(WHAT TO DO)
Copying exactly, give the lines in the material below from the one with "KInRuH₆ (space group" to the one with "13.9 Å^3/atom |", ends included, and nothing besides.

*** EXERCISE DATA Section Begins ***

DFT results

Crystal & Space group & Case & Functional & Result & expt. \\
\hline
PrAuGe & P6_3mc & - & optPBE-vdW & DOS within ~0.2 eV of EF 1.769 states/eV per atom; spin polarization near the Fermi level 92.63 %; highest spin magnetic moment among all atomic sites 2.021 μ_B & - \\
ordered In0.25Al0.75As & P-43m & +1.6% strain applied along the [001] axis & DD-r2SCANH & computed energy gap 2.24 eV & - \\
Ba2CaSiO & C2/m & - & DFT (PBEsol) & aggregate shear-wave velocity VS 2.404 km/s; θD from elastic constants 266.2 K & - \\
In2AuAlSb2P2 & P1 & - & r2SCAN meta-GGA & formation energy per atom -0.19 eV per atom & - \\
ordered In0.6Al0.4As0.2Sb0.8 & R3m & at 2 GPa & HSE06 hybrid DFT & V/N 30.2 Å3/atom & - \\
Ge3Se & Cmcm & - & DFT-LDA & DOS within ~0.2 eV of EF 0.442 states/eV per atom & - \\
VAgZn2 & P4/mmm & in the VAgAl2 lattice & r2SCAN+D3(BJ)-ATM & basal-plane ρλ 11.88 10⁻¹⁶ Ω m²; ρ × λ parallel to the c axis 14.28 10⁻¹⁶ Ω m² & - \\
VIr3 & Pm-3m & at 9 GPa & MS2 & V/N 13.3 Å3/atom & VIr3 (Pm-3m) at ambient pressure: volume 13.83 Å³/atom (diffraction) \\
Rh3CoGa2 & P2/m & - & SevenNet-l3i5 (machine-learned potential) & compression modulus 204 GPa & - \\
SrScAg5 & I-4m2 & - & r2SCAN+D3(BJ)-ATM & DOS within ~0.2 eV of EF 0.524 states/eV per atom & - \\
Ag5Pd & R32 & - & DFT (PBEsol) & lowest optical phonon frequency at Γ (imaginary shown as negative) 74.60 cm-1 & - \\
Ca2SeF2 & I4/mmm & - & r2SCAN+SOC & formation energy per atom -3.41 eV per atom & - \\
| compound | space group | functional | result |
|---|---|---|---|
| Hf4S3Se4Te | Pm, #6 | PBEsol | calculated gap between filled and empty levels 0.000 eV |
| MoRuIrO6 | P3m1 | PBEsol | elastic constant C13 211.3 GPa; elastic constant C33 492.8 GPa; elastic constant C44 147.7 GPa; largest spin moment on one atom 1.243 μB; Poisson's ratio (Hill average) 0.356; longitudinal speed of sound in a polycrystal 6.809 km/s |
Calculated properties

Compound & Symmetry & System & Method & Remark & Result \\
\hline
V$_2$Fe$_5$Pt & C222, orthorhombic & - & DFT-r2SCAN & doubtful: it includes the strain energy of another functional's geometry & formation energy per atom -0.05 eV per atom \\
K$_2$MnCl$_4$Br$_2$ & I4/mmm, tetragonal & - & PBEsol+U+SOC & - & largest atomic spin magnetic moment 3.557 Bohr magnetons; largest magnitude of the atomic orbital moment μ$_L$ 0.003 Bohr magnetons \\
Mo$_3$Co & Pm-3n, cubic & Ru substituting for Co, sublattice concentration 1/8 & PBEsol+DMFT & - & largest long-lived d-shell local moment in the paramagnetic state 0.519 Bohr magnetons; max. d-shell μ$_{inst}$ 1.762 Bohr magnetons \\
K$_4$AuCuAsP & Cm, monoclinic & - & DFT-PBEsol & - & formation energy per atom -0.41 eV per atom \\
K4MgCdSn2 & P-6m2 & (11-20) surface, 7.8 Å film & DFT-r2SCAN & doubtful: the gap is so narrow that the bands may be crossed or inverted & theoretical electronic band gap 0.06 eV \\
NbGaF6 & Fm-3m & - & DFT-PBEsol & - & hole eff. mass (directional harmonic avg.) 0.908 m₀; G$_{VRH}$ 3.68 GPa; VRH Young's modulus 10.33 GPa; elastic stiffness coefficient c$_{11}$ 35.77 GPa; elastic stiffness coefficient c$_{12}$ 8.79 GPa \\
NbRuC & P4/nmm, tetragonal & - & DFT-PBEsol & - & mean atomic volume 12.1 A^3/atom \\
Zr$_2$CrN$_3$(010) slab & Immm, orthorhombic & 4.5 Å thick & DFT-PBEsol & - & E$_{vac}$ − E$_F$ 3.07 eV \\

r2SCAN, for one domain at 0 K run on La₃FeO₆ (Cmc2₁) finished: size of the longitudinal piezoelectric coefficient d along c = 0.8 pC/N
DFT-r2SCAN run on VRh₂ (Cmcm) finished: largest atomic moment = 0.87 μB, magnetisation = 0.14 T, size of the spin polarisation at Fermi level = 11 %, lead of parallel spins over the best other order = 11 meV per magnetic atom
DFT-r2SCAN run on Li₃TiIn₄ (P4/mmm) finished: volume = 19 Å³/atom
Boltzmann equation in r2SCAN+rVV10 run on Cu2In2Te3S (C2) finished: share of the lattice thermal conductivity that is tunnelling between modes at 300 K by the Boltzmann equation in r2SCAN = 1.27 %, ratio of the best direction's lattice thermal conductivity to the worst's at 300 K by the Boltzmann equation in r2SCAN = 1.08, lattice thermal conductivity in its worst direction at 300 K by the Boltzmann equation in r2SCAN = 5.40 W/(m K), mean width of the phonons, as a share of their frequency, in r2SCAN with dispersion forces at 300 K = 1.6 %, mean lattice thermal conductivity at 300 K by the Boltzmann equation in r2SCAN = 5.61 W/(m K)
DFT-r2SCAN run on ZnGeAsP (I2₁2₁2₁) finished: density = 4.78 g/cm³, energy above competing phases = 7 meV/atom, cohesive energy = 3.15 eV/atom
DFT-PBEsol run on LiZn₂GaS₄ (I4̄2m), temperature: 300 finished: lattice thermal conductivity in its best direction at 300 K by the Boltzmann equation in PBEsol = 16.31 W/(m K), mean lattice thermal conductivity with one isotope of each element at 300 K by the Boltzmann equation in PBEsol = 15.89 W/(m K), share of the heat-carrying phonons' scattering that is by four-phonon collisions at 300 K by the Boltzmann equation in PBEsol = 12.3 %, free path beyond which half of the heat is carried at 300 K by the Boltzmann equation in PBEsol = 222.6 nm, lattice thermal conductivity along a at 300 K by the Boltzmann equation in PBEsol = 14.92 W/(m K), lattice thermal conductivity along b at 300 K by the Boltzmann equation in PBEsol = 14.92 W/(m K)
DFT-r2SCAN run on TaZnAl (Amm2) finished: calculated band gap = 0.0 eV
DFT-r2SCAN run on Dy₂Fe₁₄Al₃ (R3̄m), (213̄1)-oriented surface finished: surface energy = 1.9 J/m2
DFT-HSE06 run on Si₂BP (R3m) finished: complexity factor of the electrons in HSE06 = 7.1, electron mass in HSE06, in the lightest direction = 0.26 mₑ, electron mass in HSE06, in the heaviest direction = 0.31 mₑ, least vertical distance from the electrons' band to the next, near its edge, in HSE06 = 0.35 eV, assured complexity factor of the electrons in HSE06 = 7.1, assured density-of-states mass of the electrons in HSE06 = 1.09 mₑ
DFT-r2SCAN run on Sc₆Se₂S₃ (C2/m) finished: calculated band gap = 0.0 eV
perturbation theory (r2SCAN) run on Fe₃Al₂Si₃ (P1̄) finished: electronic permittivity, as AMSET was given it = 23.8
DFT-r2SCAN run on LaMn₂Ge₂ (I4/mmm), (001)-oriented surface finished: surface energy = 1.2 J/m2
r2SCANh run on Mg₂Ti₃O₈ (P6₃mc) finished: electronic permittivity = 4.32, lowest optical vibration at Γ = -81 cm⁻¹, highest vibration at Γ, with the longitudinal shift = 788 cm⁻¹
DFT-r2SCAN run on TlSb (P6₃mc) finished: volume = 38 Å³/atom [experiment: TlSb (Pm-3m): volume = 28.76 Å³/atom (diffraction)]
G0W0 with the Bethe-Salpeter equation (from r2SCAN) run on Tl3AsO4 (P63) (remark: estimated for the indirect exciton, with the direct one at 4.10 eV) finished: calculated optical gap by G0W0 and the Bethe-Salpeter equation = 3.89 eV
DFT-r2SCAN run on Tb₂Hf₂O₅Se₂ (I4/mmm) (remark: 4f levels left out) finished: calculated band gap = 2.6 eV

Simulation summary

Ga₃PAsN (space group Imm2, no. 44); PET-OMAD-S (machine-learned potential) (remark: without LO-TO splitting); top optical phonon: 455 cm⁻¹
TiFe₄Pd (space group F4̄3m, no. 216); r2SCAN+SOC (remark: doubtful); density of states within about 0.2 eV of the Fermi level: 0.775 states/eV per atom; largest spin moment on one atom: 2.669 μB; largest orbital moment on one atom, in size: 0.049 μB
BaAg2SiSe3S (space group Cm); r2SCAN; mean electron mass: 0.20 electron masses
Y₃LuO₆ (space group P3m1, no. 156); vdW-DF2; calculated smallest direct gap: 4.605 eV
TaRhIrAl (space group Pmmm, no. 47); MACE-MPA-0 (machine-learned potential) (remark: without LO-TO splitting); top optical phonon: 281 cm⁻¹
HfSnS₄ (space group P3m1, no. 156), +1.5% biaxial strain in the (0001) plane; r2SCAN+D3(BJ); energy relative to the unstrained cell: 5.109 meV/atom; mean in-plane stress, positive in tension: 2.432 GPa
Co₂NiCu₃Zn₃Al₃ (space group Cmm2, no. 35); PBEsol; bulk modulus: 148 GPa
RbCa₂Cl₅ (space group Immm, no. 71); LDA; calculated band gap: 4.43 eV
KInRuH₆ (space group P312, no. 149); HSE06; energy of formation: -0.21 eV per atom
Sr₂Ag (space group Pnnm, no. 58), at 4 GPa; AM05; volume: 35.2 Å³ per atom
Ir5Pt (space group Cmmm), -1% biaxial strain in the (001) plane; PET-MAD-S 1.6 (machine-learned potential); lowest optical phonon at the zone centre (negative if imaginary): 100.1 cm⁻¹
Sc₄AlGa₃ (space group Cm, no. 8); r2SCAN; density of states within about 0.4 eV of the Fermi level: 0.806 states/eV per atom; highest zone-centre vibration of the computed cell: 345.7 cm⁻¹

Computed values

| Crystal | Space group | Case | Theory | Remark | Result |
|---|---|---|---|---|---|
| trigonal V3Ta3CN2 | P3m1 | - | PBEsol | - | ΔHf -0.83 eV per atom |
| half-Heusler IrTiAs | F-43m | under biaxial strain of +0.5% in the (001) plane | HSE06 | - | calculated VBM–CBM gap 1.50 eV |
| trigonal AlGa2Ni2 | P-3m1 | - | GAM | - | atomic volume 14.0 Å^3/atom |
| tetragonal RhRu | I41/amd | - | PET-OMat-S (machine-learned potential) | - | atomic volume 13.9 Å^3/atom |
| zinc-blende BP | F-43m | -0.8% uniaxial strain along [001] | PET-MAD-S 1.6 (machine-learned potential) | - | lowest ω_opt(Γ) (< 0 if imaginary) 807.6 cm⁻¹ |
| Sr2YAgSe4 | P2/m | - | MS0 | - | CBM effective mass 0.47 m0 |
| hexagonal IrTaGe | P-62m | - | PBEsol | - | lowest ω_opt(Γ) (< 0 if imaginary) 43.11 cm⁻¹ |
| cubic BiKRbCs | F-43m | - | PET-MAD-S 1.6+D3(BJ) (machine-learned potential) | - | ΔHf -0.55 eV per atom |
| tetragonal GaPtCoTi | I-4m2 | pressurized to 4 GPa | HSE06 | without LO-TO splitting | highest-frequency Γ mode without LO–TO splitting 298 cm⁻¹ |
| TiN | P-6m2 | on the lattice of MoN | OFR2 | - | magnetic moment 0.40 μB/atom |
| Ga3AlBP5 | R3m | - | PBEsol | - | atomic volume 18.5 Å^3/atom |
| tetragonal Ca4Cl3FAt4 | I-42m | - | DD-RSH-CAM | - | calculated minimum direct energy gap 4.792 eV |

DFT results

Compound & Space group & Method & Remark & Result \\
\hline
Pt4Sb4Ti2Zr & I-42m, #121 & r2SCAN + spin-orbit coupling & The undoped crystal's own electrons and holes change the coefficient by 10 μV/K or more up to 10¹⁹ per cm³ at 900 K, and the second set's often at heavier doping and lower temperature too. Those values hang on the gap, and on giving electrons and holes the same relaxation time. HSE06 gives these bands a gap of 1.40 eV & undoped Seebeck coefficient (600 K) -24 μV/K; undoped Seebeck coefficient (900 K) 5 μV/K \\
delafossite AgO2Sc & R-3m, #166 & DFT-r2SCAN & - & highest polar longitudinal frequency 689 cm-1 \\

*** EXERCISE DATA Section Ends ***

(OUTPUT FOR THIS TASK)
KInRuH₆ (space group P312, no. 149); HSE06; energy of formation: -0.21 eV per atom
Sr₂Ag (space group Pnnm, no. 58), at 4 GPa; AM05; volume: 35.2 Å³ per atom
Ir5Pt (space group Cmmm), -1% biaxial strain in the (001) plane; PET-MAD-S 1.6 (machine-learned potential); lowest optical phonon at the zone centre (negative if imaginary): 100.1 cm⁻¹
Sc₄AlGa₃ (space group Cm, no. 8); r2SCAN; density of states within about 0.4 eV of the Fermi level: 0.806 states/eV per atom; highest zone-centre vibration of the computed cell: 345.7 cm⁻¹

Computed values

| Crystal | Space group | Case | Theory | Remark | Result |
|---|---|---|---|---|---|
| trigonal V3Ta3CN2 | P3m1 | - | PBEsol | - | ΔHf -0.83 eV per atom |
| half-Heusler IrTiAs | F-43m | under biaxial strain of +0.5% in the (001) plane | HSE06 | - | calculated VBM–CBM gap 1.50 eV |
| trigonal AlGa2Ni2 | P-3m1 | - | GAM | - | atomic volume 14.0 Å^3/atom |
| tetragonal RhRu | I41/amd | - | PET-OMat-S (machine-learned potential) | - | atomic volume 13.9 Å^3/atom |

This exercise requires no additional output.